» **INSTRUCTIONS FOR THE TASK**:
In the text on defeasible disjunctive Datalog, which symbols does Pecky use to represent penguins, birds, and flying?

Defeasible Disjunctive Datalog

The Knowledge Representation and Reasoning approach to Artificial Intelligence uses logics to represent knowledge and automated reasoning methods to draw new conclusions from that knowledge. In classical (monotonic) reasoning systems, all information is certain and adding new information does not change the conclusions that you could previously draw.

Pecky the penguin used a classical reasoning system. When she added the fact that "penguins do not fly" to her knowledge base, this conflicted with the fact that she could already conclude that "penguins do fly" based on previous knowledge.So, the only way for both these statements to be true was if no penguins existed. And, so Pecky ceased to exist. Pecky's predicament shows that classical reasoning can be too weak to model certain systems.

Defeasible (non-monotonic) reasoning systems would allow Pecky to say "birds typically fly". Then, when Pecky adds the extra information that "penguins do not fly", the system would retract its previous conclusion that "penguins do fly". Pecky would still exist if she used this "common sense" approach to reasoning.

Propositional logic is a simple logic which uses classical reasoning. It uses symbols to represent base statements that can be assigned a value of true or false. Boolean operators are used to combine these base statements to form more complex statements.

Pecky uses the symbols p, b and f to represent penguins, birds and flying, respectively. Then, Pecky combines these symbols using boolean operators to make the statements "birds can fly", "penguins are birds" and "penguins cannot fly".

Truth tables can be used to define the meaning of each boolean operator. And, those meanings are used to reason about propositional statements. The most common question we want to answer is: "Can we conclude that a new statement is true based on the statements that we already know to be true?" This is known as classical entailment.

Using truth tables (or more efficient semantic tableau methods), Pecky can still logically conclude that "penguins can fly". But, Pecky already knows that "penguins cannot fly" and it is impossible for both of these statements to be true. So, Pecky does not exist. To solve this problem we need to make propositional logic defeasible.

» **ENTRIES SHOWN**:
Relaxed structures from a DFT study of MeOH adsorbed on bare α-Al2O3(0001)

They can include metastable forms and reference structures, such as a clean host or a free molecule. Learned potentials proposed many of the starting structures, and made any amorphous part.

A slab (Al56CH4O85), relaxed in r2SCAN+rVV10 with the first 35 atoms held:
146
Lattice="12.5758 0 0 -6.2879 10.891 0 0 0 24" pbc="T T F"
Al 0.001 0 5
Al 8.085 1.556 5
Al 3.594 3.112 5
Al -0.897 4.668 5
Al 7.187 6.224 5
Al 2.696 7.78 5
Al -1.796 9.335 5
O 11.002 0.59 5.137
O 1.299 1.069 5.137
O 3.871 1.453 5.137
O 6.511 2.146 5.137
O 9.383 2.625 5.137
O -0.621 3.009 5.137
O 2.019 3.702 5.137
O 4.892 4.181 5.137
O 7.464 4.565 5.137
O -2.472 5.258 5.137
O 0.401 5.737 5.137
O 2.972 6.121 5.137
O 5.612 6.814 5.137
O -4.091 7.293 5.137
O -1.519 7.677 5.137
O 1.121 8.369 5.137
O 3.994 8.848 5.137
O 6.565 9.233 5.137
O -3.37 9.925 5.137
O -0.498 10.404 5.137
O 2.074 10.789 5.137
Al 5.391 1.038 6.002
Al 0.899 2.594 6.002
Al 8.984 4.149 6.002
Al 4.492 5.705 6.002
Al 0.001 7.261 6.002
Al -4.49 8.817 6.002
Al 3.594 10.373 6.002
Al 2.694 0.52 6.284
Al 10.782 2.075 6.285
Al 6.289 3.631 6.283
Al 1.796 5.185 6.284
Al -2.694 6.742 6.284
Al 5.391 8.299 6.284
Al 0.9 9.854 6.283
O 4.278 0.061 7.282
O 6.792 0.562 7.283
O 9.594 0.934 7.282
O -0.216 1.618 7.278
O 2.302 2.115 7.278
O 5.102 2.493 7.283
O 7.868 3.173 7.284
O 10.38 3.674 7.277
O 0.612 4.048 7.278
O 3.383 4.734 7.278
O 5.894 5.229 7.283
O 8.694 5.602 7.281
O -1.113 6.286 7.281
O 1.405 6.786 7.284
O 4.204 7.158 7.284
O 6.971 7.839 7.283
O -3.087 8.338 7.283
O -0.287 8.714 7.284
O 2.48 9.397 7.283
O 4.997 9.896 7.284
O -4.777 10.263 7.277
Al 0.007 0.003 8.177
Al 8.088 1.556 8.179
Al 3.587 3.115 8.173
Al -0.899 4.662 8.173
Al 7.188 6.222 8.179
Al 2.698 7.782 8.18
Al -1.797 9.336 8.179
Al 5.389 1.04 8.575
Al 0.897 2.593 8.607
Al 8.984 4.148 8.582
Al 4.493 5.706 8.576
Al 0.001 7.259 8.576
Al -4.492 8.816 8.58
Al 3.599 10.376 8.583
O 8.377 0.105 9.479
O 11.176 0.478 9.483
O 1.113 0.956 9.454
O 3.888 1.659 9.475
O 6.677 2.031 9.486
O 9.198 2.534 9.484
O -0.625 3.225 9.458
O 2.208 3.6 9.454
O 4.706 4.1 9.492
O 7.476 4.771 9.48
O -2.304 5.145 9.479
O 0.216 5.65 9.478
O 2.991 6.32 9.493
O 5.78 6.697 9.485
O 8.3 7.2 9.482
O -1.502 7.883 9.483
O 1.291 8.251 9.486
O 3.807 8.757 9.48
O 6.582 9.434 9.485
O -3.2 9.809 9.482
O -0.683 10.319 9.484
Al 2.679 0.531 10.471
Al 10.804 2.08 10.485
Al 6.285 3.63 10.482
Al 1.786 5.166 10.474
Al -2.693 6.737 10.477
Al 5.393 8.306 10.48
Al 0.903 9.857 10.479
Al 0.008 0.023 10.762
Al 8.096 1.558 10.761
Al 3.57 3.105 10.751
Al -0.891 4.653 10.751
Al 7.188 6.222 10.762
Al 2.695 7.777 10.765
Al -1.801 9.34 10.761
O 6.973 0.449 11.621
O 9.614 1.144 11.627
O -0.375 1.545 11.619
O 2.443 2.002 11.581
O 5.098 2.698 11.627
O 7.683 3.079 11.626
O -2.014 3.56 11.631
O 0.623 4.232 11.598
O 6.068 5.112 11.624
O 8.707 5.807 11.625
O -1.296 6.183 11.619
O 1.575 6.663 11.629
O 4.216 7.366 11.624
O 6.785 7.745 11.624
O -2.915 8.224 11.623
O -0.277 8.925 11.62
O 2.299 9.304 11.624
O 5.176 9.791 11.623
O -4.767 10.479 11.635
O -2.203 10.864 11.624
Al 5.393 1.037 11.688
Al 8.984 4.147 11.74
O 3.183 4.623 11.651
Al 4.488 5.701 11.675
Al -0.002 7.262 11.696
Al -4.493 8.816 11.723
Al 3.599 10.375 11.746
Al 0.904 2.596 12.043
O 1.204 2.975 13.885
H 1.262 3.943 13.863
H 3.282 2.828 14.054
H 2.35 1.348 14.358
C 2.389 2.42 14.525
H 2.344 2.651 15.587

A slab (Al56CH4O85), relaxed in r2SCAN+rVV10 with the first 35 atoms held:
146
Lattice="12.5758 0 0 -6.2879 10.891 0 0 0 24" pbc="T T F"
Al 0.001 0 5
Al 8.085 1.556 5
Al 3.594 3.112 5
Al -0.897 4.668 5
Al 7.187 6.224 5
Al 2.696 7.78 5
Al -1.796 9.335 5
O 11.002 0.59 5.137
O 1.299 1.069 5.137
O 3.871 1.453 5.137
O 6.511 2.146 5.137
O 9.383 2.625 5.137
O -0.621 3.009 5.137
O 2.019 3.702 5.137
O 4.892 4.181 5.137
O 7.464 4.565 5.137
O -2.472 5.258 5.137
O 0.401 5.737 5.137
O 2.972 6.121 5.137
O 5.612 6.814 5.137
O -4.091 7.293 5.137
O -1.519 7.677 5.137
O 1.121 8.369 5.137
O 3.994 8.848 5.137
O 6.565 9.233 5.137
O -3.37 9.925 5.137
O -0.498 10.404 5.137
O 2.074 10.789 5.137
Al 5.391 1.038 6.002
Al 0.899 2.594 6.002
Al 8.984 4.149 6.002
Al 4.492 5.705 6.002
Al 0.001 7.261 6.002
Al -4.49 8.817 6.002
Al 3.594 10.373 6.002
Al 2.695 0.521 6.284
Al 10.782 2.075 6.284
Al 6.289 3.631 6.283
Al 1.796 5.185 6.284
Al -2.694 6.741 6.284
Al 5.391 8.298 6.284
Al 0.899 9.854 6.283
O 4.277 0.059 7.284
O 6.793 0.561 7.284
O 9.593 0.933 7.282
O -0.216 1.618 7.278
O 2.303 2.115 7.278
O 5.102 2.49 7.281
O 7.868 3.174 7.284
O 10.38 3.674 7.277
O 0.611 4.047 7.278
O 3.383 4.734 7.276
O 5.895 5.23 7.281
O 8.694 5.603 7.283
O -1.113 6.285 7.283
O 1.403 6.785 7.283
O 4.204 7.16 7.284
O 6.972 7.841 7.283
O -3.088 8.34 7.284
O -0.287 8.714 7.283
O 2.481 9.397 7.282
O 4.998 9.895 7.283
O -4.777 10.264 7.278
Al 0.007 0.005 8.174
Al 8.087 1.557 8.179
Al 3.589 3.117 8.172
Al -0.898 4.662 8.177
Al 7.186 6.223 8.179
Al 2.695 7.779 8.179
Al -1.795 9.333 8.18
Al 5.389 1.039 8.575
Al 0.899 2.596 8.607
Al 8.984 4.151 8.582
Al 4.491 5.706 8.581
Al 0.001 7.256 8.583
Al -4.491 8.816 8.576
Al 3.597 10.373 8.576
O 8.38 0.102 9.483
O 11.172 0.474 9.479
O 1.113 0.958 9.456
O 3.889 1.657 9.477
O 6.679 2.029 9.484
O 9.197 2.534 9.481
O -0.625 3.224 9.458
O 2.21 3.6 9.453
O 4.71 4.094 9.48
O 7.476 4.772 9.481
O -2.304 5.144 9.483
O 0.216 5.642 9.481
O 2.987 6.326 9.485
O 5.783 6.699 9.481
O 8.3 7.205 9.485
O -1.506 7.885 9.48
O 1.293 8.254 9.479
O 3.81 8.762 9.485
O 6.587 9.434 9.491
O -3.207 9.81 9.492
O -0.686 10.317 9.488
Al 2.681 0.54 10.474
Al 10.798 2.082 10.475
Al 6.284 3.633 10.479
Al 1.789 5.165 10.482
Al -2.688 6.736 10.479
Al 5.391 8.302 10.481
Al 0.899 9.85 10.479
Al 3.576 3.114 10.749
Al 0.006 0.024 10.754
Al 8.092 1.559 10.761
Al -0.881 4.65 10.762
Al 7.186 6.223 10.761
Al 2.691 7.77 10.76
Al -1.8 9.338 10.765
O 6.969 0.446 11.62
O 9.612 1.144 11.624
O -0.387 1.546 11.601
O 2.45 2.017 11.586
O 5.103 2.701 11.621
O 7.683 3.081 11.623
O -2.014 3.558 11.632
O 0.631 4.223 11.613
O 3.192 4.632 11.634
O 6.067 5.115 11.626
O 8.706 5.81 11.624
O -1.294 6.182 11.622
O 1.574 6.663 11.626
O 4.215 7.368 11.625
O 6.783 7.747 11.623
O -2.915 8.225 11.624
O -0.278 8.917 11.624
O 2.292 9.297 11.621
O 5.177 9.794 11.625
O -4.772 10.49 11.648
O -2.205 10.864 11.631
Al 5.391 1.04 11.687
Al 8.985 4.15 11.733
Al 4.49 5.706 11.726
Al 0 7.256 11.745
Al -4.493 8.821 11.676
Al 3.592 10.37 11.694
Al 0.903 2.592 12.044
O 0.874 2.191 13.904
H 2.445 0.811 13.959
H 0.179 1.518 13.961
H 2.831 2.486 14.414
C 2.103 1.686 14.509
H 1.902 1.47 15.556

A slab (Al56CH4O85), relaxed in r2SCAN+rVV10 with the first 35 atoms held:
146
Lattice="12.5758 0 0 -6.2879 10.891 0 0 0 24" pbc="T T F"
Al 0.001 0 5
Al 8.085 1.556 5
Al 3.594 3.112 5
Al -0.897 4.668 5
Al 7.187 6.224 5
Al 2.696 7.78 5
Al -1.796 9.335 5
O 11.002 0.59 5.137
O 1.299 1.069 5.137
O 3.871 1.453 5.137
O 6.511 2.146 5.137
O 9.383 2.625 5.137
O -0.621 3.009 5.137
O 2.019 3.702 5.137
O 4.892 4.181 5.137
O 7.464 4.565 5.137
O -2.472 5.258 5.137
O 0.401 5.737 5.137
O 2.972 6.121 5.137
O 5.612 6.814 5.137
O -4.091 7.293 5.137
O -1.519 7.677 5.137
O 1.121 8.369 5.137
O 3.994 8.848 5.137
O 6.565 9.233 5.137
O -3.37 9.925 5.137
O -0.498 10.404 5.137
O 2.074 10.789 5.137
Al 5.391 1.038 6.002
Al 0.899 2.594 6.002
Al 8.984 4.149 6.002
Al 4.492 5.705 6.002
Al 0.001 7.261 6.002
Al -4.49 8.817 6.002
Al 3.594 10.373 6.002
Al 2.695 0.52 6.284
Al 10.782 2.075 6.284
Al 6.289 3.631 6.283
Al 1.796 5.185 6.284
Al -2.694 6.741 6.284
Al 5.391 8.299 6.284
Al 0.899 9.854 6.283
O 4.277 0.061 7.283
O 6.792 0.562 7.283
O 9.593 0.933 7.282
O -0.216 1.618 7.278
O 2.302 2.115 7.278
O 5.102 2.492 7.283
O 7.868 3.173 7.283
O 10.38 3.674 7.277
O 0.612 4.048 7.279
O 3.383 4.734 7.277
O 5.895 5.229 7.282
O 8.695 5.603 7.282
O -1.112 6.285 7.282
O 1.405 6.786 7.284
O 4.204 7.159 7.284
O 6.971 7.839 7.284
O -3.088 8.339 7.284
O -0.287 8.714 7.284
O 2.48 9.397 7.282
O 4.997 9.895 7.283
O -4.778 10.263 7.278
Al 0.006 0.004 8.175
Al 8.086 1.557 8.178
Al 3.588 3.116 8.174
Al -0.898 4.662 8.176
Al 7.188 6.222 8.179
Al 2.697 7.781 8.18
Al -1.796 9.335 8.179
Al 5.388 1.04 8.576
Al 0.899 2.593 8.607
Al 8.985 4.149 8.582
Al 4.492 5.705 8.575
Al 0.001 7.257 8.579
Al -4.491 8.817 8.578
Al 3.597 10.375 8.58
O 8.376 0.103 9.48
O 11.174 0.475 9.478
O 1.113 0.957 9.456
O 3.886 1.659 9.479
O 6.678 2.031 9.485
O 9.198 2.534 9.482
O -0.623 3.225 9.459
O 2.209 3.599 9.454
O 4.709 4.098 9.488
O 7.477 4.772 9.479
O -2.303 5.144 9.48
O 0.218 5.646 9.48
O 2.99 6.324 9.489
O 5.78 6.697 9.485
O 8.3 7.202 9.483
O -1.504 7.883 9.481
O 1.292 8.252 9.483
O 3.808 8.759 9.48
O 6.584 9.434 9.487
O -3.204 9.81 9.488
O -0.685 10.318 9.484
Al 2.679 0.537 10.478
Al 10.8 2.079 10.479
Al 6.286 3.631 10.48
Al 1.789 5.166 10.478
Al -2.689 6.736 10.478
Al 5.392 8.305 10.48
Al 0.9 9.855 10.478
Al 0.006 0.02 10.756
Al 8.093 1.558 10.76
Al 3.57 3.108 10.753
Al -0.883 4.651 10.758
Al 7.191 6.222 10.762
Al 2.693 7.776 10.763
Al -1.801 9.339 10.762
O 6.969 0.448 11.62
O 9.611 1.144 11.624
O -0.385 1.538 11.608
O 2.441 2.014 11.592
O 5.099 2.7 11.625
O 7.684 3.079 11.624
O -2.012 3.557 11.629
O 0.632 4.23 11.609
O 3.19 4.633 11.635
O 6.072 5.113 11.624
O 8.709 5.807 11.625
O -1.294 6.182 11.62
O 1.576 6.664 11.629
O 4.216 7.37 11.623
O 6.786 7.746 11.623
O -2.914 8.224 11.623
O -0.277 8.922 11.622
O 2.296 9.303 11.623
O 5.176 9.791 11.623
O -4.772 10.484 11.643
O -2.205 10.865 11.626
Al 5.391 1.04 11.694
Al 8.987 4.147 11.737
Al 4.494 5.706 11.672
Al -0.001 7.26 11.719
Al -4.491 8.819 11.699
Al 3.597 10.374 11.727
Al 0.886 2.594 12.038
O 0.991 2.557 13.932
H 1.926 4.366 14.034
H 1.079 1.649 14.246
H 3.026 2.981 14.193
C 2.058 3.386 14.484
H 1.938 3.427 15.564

» **ANSWER TO THIS PROBLEM**:
p, b, and f, respectively.